In the third and least interesting story element, Jan’s
divorced husband (Tom Knickerbocker) hangs out with his longtime
friend Tommy (Michael Dempsey), bemoaning his separation
from Jan. Nonetheless, this is a highly watchable piece,
eliciting a lump-in-the-throat reaction in the home stretch
that feels sincere and richly earned. An exemplary production
design adds to the satisfactions of Williams’ finely
crafted production. —Les Spindle
Prove it on me
Stella Adler Theatre
6773 Hollywood Blvd., Hollywood
Friday-Saturday 8 p.m., Sunday
3 p.m.
Through March 2
Tickets: $30
www.plays411.com/proveit
The setting is Harlem in the late 1920s. The stock market
is crashing, the blues and booze are flowing in speakeasies,
and a soothsaying voodoo mama from New Orleans periodically
enters to ominously remind us there’s a metaphorical
storm-a-brewin’. The dark clouds she foresees are precipitated
by forbidden love. Race-mixing and same-sex love are of course
verboten in this milieu, so when sultry African-American
chanteuse Georgia Brooks (Sweet Baby J’ai) is hotly
pursued by spoiled white rich babe Lindsey (Aynsley Bobbico),
the stage is set for enough melodramatic clichés for
a library full of dime-novel potboilers. During its amusing
early scenes, Dee Jae Cox’s new play, sprinkled with
sultry ballads and jazzy ditties by Michele Weiss, promises
to be a guilty-pleasure delight. But the proceedings become
more contrived and talky as her overreaching piece progresses,
seemingly wanting us to take the overwrought dramatic developments
seriously, as if this was some sort of historical social
treatise rather than popcorn entertainment.

### [EXPLORE THE MATERIAL]
1 - Using the theater reviews above, give short answers to these questions.
(a) What is the name of the longtime friend with whom Jan's divorced husband hangs out?
(b) How much do tickets to "Prove it on me" cost?
(c) In what city district and period is the play with Georgia Brooks set?
2 - List every performer whose name appears in parentheses in the theater reviews.

### [GIVEN INFORMATION]

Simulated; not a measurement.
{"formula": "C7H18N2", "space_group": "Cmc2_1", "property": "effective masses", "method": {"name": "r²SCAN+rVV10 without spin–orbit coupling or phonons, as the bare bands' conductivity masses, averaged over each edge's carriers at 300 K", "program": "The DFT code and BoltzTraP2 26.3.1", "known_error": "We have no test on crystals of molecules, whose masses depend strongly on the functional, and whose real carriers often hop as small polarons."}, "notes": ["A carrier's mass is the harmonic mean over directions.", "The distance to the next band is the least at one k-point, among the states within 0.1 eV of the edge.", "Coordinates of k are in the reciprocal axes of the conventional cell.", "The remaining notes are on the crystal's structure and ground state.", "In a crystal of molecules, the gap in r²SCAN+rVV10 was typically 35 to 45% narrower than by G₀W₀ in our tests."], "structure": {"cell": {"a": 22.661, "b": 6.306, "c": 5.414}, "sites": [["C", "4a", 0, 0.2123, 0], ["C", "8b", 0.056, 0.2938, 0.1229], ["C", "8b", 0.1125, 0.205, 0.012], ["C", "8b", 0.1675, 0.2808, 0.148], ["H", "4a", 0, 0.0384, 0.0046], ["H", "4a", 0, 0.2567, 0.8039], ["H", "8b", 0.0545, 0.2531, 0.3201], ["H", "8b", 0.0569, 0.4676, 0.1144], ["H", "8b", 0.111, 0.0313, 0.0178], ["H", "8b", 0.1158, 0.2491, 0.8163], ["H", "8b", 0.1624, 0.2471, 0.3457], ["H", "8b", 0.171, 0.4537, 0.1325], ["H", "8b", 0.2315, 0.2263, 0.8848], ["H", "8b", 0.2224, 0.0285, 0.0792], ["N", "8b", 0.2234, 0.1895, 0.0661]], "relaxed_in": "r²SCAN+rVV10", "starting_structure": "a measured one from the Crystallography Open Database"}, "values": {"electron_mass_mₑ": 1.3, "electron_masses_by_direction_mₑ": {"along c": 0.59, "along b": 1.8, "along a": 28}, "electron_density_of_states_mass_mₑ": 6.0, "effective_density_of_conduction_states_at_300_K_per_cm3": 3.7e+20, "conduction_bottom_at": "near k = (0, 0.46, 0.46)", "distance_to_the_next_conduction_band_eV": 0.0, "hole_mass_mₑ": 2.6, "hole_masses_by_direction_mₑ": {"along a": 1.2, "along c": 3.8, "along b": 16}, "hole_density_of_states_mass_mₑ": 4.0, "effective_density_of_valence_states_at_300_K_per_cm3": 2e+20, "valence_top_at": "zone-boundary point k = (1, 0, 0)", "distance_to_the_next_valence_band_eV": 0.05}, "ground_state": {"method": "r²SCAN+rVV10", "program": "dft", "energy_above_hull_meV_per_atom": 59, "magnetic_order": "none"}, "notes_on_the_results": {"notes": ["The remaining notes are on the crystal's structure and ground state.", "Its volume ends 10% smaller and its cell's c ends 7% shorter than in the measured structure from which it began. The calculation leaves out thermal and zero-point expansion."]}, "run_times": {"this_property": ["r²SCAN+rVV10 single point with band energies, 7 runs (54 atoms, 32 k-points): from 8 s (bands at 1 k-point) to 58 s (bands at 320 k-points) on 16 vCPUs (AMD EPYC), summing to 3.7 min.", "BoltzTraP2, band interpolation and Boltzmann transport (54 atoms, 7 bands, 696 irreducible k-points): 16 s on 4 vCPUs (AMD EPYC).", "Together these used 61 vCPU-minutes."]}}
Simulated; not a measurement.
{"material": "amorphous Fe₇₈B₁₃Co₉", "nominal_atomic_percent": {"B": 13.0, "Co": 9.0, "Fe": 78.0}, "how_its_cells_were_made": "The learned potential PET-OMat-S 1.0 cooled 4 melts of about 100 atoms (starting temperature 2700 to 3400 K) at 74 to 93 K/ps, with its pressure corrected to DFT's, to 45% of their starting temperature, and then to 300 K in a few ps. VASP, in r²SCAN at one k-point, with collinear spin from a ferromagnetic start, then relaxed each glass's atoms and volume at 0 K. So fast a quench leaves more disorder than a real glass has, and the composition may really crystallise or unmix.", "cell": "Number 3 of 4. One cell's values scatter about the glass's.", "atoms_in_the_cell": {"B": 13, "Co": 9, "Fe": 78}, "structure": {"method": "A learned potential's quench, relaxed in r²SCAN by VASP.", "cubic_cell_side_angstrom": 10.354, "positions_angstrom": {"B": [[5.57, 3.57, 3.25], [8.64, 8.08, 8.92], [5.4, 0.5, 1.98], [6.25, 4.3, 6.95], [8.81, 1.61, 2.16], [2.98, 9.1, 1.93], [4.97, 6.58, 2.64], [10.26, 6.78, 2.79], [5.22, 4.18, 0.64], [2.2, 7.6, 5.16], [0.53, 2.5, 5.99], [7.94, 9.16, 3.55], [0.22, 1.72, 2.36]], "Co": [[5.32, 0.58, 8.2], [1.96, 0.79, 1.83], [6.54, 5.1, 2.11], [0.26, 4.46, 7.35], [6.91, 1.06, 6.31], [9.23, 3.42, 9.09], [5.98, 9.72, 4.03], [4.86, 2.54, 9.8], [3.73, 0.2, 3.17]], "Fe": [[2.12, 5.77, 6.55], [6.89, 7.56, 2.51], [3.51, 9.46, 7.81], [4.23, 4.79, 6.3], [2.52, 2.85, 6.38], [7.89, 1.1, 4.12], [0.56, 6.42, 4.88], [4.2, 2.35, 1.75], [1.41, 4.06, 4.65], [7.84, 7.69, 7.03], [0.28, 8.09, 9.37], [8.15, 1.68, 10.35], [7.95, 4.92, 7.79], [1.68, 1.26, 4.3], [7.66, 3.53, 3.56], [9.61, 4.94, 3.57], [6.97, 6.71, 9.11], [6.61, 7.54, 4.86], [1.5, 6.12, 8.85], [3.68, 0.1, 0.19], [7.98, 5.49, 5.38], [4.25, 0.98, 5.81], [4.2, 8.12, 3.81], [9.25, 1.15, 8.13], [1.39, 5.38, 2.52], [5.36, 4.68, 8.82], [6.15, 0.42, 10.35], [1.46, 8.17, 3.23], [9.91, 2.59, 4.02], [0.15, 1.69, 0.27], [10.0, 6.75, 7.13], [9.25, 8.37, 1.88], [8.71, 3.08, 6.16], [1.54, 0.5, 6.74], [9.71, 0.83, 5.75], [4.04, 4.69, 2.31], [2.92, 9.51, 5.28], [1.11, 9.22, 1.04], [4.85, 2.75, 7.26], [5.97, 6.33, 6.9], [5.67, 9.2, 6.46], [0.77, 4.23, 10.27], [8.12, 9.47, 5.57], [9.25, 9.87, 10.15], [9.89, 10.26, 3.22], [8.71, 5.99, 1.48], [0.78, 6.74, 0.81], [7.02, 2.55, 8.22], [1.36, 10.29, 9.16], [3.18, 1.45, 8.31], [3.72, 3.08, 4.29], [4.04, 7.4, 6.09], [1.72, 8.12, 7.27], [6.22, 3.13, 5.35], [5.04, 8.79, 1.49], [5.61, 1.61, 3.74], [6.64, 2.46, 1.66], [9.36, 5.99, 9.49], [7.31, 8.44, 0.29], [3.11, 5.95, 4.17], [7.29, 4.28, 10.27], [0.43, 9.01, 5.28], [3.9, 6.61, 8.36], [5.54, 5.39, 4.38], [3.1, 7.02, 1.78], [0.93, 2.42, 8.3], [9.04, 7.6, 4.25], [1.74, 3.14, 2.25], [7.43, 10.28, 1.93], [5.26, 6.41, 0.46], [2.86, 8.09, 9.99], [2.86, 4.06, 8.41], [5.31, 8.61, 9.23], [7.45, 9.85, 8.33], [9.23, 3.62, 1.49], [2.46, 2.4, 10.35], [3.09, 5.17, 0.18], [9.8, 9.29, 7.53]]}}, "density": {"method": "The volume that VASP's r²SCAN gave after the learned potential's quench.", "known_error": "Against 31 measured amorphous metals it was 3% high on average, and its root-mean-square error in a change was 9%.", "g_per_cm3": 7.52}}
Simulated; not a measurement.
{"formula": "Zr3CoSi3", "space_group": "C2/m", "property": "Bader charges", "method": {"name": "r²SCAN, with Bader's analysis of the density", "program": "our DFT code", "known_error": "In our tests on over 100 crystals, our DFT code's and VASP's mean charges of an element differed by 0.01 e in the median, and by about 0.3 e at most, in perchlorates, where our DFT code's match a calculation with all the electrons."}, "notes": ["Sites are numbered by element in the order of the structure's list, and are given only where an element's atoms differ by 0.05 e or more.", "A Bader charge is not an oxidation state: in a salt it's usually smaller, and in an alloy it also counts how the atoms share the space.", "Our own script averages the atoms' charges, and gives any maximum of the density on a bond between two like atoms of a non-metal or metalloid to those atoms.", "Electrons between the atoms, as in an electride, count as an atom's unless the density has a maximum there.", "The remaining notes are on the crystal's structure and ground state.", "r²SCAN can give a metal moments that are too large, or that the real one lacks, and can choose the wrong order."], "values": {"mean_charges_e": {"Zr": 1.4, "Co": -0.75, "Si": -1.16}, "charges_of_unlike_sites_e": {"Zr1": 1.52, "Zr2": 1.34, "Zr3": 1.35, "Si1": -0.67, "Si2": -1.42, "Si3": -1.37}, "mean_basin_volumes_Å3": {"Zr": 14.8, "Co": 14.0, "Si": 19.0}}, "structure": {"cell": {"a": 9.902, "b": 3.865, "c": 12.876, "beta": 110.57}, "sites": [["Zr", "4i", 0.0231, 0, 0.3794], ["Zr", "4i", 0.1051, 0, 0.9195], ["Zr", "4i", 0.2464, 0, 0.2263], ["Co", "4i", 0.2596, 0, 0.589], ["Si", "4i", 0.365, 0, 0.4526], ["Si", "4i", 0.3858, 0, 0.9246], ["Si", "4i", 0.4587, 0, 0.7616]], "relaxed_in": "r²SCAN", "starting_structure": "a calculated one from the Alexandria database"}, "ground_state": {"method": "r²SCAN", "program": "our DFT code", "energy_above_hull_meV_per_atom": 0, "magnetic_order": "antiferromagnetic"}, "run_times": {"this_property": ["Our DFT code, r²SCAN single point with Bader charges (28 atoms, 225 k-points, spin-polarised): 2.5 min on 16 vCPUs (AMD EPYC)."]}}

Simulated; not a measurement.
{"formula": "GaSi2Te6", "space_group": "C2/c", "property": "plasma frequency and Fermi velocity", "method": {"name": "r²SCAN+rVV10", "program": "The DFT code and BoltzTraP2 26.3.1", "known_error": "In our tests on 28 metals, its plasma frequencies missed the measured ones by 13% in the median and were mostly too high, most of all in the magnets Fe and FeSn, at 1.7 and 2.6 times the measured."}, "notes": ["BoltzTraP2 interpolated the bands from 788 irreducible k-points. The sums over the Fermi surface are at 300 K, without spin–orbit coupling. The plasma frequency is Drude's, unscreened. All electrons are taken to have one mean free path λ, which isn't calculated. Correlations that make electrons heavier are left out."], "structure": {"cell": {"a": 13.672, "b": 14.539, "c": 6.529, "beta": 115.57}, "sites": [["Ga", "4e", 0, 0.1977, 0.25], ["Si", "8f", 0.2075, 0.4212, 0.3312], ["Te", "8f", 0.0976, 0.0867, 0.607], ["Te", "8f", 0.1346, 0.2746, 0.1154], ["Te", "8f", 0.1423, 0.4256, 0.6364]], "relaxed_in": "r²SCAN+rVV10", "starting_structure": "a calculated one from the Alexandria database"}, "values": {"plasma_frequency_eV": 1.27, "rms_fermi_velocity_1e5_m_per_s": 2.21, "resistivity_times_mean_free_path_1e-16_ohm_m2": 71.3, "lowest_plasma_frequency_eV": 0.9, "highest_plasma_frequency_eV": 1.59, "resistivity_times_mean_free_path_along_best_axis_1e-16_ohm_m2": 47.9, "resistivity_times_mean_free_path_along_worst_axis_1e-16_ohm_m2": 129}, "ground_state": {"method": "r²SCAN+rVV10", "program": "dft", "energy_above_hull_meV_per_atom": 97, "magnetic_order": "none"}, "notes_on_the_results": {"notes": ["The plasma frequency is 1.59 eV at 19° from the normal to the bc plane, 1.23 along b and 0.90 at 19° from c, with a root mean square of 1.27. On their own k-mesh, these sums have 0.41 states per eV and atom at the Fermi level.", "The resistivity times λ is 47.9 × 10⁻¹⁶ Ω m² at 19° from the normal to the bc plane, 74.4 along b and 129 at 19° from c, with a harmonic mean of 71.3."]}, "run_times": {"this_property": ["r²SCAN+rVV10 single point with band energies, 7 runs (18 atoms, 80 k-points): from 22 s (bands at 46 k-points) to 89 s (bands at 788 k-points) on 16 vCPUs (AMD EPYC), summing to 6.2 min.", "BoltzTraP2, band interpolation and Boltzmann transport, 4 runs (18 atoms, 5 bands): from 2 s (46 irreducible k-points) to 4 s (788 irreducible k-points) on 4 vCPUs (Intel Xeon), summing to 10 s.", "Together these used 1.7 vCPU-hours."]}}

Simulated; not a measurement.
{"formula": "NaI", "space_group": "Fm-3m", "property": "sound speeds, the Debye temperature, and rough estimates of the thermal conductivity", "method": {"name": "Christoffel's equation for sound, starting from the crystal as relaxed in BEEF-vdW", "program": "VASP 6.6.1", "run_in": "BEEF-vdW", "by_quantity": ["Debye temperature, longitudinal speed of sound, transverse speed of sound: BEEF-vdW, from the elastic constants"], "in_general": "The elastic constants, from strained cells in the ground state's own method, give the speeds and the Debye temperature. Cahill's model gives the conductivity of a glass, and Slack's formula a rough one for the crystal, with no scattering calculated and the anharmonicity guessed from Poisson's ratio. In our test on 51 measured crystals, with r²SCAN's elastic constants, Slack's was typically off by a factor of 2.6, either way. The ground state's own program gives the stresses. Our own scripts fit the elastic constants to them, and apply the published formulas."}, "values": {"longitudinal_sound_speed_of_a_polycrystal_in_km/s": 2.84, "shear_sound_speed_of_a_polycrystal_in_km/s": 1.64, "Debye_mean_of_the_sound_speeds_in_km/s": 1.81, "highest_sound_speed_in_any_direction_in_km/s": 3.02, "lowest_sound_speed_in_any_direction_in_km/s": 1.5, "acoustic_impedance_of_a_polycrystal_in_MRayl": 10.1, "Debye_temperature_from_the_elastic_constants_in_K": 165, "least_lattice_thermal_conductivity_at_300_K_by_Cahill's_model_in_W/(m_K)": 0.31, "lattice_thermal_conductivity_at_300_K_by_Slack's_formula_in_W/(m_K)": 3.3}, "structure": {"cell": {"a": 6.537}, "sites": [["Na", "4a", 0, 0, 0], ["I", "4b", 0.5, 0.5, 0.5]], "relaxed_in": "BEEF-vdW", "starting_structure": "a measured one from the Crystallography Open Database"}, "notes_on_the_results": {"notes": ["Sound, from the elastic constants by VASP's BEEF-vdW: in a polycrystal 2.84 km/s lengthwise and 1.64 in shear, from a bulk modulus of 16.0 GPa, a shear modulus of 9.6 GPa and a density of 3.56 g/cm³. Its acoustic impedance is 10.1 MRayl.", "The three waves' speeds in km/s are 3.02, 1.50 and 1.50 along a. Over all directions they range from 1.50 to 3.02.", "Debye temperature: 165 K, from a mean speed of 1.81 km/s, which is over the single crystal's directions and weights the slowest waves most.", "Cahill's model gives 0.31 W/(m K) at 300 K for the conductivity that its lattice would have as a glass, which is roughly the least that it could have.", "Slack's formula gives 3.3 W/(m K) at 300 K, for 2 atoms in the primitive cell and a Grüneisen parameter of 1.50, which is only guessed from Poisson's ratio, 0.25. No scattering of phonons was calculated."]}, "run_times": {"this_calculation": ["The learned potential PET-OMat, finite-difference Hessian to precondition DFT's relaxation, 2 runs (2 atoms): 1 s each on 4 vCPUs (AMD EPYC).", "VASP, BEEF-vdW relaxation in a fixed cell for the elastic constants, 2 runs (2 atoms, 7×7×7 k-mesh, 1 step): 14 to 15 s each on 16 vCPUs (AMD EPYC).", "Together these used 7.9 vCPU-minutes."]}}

### [REPLIES]
1 -
(a) Tommy
(b) $30
(c) Harlem in the late 1920s

2 -
Tom Knickerbocker
Michael Dempsey
Sweet Baby J’ai
Aynsley Bobbico